For younger kids (Years 3–4): Start with 15-minute blocks. The principle is the same.
Stacking blocks
Twenty-five minutes is a building block, not a ceiling.
- 2 blocks (1 hour) = a solid weekday session
- 4 blocks (2 hours) = a good Saturday morning
For primary school kids, about four blocks (two hours) is a practical ceiling. More than that and diminishing returns set in — they're fatigued, not learning. Two focused hours with real breaks beats four hours of half-hearted slogging.
A Saturday morning might look like:
| Time | What |
|---|---|
| 9:00–9:25 | Block 1: Maths practice |
| 9:25–9:30 | Break |
| 9:30–9:55 | Block 2: Reading comprehension |
| 9:55–10:15 | Longer break — snack, move around |
| 10:15–10:40 | Block 3: Thinking skills |
| 10:40–10:45 | Break |
| 10:45–11:10 | Block 4: Review weak topics |
| 11:10 | Done for the day |
Knowing study has an end point makes it much easier to start.

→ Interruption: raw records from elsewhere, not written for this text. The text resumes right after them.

{"compound": "TaTl3Po4", "space_group": "I-43m, No. 217", "method": "ML-r2SCAN+rVV10", "B0 [GPa]": 22}
{"compound": "lithium zinc vanadium sulfide Li3Zn4VS8", "space_group": "P-4, No. 81", "system": "Br-on-S substitution", "method": "ML-HSE06", "remark": "further charges may be stable", "(0/+) thermodynamic transition level above the valence band edge [eV]": 0.9}
{"compound": "TiRh3Ga2", "space_group": "Pmmm", "method": "ML-r2SCAN", "predicted bandgap energy [eV]": 0.0}
{"compound": "Si0.76Ta0.24O1.59N0.35 glass", "method": "ML-r2SCAN", "remark": "a learned potential made the glass", "predicted electronic gap counting tail states [eV]": 2.7}
{"compound": "lithium bismuth selenide LiBiSe2", "space_group": "R-3m, No. 166", "system": "(10-14)-oriented surface, from the bulk band edges", "method": "ML-HSE06", "valence band maximum below the vacuum level [eV]": 5.1}
{"compound": "(1 1 0) LiMnFeSiN4 surface", "space_group": "I-4, No. 82", "method": "ML-r2SCAN", "E_ads of NH3 (r2SCAN) [eV]": -1.2}
{"compound": "Hf2Ni2InBi intermetallic", "space_group": "I-42d, No. 122", "method": "ML-r2SCAN+rVV10", "predicted bandgap energy [eV]": 0.4}
{"compound": "amorphous Se90Ge10 oxide", "method": "ML-r2SCAN+rVV10", "remark": "a learned potential made the glass", "formation energy per atom [eV per atom]": -1.1}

Make progress visible (and celebrate it)
Here's what makes studying feel pointless: you put in the work, but you can't see anything change. You close the book and it's like the session never happened.

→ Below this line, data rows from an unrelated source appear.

Properties predicted by machine learning for materials that may not exist (not calculations):

Q: What does ML-GW (G0W0@r²SCAN) give for BaSe2 (No. 15)?
A: The estimated band gap in the presence of spin-orbit coupling is 1.9 eV.

Task: estimate the ML-r2SCAN meta-GGA result for Ga6ScP3Se3S2 (No. 25).
Answer: (k_t²)_max 0.4 %

Q: What does ML-r²SCAN+rVV10 give for CaZrO3(100) covered by K2Te(110)?
A: The shortest nearest-neighbour distance across the interface is 2.6 Å.

Task: estimate the ML-r2SCAN meta-GGA result for In2CdS4 (No. 82).
Answer: maximum longitudinal piezoelectric strain coefficient 8 pC/N

Q: What does ML-r²SCAN and HSE06 give for Ni2Cu5TeO9 (No. 2)?
A: The normal-incidence reflectance below the band gap is 0.14.

Q: What does ML-r²SCAN shifted to the HSE06 gap give for IrAs3O9 (No. 9)?
A: The optical constant n at 589 nm is 2.0.

Q: What does ML-r2SCAN meta-GGA give for Sc3Pd4Al7 (C2/m)?
A: The imaginary part of the interband dielectric function at 5 eV is 8.0.

Task: estimate the ML-r²SCAN+rVV10 result for GaIrRa2P (No. 123).
Answer: imaginary part of the interband dielectric function at 5 eV 5.5

Q: What does ML-r²SCAN+rVV10 give for Sn2TlCl5 (No. 140)?
A: The estimated smallest direct gap is 3.2 eV.

Q: What does ML-r²SCAN+U give for NiCoMn6LiO15 (No. 143)?
A: The separation of the two highest valence bands in the VBM spin channel is 0.02 eV.

Q: What does ML-r2SCAN meta-GGA give for Sr4IrIn (C2/c)?
A: The imaginary part of the interband dielectric function at 1 eV is 29.

Task: estimate the ML-r²SCAN+rVV10 result for MgSe(100) covered by YbSi2(10-11).
Answer: interface dipole (ID) 0.3 eV

Q: What does ML-r2SCAN meta-GGA give for Cu8Cd2CaBa2Ge8 (No. 87)?
A: The lowest plasmon frequency is 13 eV.

Q: What does ML-DD-r²SCANH with spin-orbit coupling give for SbSe2 (No. 12)?
A: The lowest direct band-to-band transition energy minus band gap in DD-r2SCANH is 0.08 eV.

Task: estimate the ML-r2SCAN meta-GGA result for TaCu3S4 (No. 215).
Answer: specific isochoric heat capacity cv at T = 298 K 0.36 J/g·K

Q: What does ML-r2SCAN meta-GGA give for Ag3AcS3 (No. 148)?
A: The E_bind of the hole polaron is 51 meV.

Task: estimate the ML-r2SCAN meta-GGA result for FeScB4 (No. 65).
Answer: cohesion energy 6.2 eV per atom

Q: What does ML-r²SCAN+rVV10 give for CaS(100) covered by ErAs(100)?
A: The shortest nearest-neighbour distance across the interface is 2.9 Å.

Task: estimate the ML-r2SCAN meta-GGA result for Cu2AcCaO5 (No. 123).
Answer: log-log slope of magnetic moment versus volume 0.4

Q: What does ML-r²SCAN+rVV10 give for Ge5H9N2Ti8Tm (No. 20)?
A: The calculated density is 5.7 g/cm3.

Task: estimate the ML-r2SCAN meta-GGA result for Nb2Mo2Pd9Ru3 (Pmm2).
Answer: log-log slope of magnetic moment versus volume 6.1

Q: What does ML-r2SCAN meta-GGA give for AuFeZr2C (No. 123)?
A: The B is 163 GPa.

Q: What does ML-r²SCAN+rVV10 shifted to the HSE06 gap give for C28H20Cl6CuN4 (P-1)?
A: The ideal PCE at 0.5 μm absorber thickness (direct transitions only) is 2 %.

Q: What does ML-r2SCAN meta-GGA give for Si5H11N2O5P (No. 2)?
A: The Eg (r2SCAN, no SOC) is 4.8 eV.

Fix this by tracking progress in a way your child can see:
- A checklist on paper where they tick off tasks
- A wall chart where they colour in topics they've covered
- An app that tracks mastery per topic (this is what PrepKit's mastery tracking does — each micro-topic moves from not started through weak and progressing to mastered)
The format matters less than the visibility. When your child can look at something and think "yesterday that was empty, now it's half full — I did that," their brain registers the effort as worthwhile.
And when something does visibly change — a topic flips from "weak" to "mastered," a mock test score jumps, a checklist fills up — make a small fuss. A fist bump, a "you nailed that," pointing out the improvement. These moments are the study equivalent of a game's score screen. They sound trivial, but they're the glue that makes the routine stick. Your brain files the effort as "worth repeating" and the next session is a little easier to start.
Study with someone
Studying alone is isolating, and isolation kills motivation. Adding another person — even occasionally — changes the dynamic.
The most effective version is accountability, not competition. Two kids studying in the same room, same timer, different subjects. Just knowing someone else is working makes it easier to stay on task. This is why libraries and study groups work — the social pressure is gentle but real.
If your child has a friend preparing for the same test, try a weekly study session together. Take turns quizzing each other from flashcards or practice sets. The back-and-forth adds energy that solo study can't match. Comparing scores on the same set of questions works too — it makes every question feel more important. Just keep it friendly. The goal is motivation, not stress.
What to expect (honestly)
This isn't an overnight fix. Here's what actually happens:
Week 1: The boredom reset feels weird. Your child will complain. The 25-minute blocks are hard to finish. You'll wonder if this is doing anything. That's normal.
Week 2: Starting study sessions gets slightly easier. The morning routine starts to feel less like a fight. You might have one good day and one bad one.
Week 3: A setback. Maybe a Saturday where they flat-out refuse. Maybe a weekday where everything falls apart because they had a bad day at school. This is normal too — don't treat it as failure. Skip that session and pick up again tomorrow.
Week 4–6: The habit is forming. Not every day is easy, but the baseline has shifted. Sitting down to study no longer requires a 20-minute negotiation. Some sessions even go well — they might ask to keep going after the timer rings. Don't make a big deal of it. Just let it happen.
Month 2+: Studying isn't something they love. But it's not a battle. It's just what happens on Saturday mornings. The visible progress helps: when they can see topics they've mastered and feel the difference in their practice scores, the effort feels justified.
There will still be bad days. That's fine. The goal isn't perfection — it's a routine that bounces back after a bad day instead of collapsing entirely.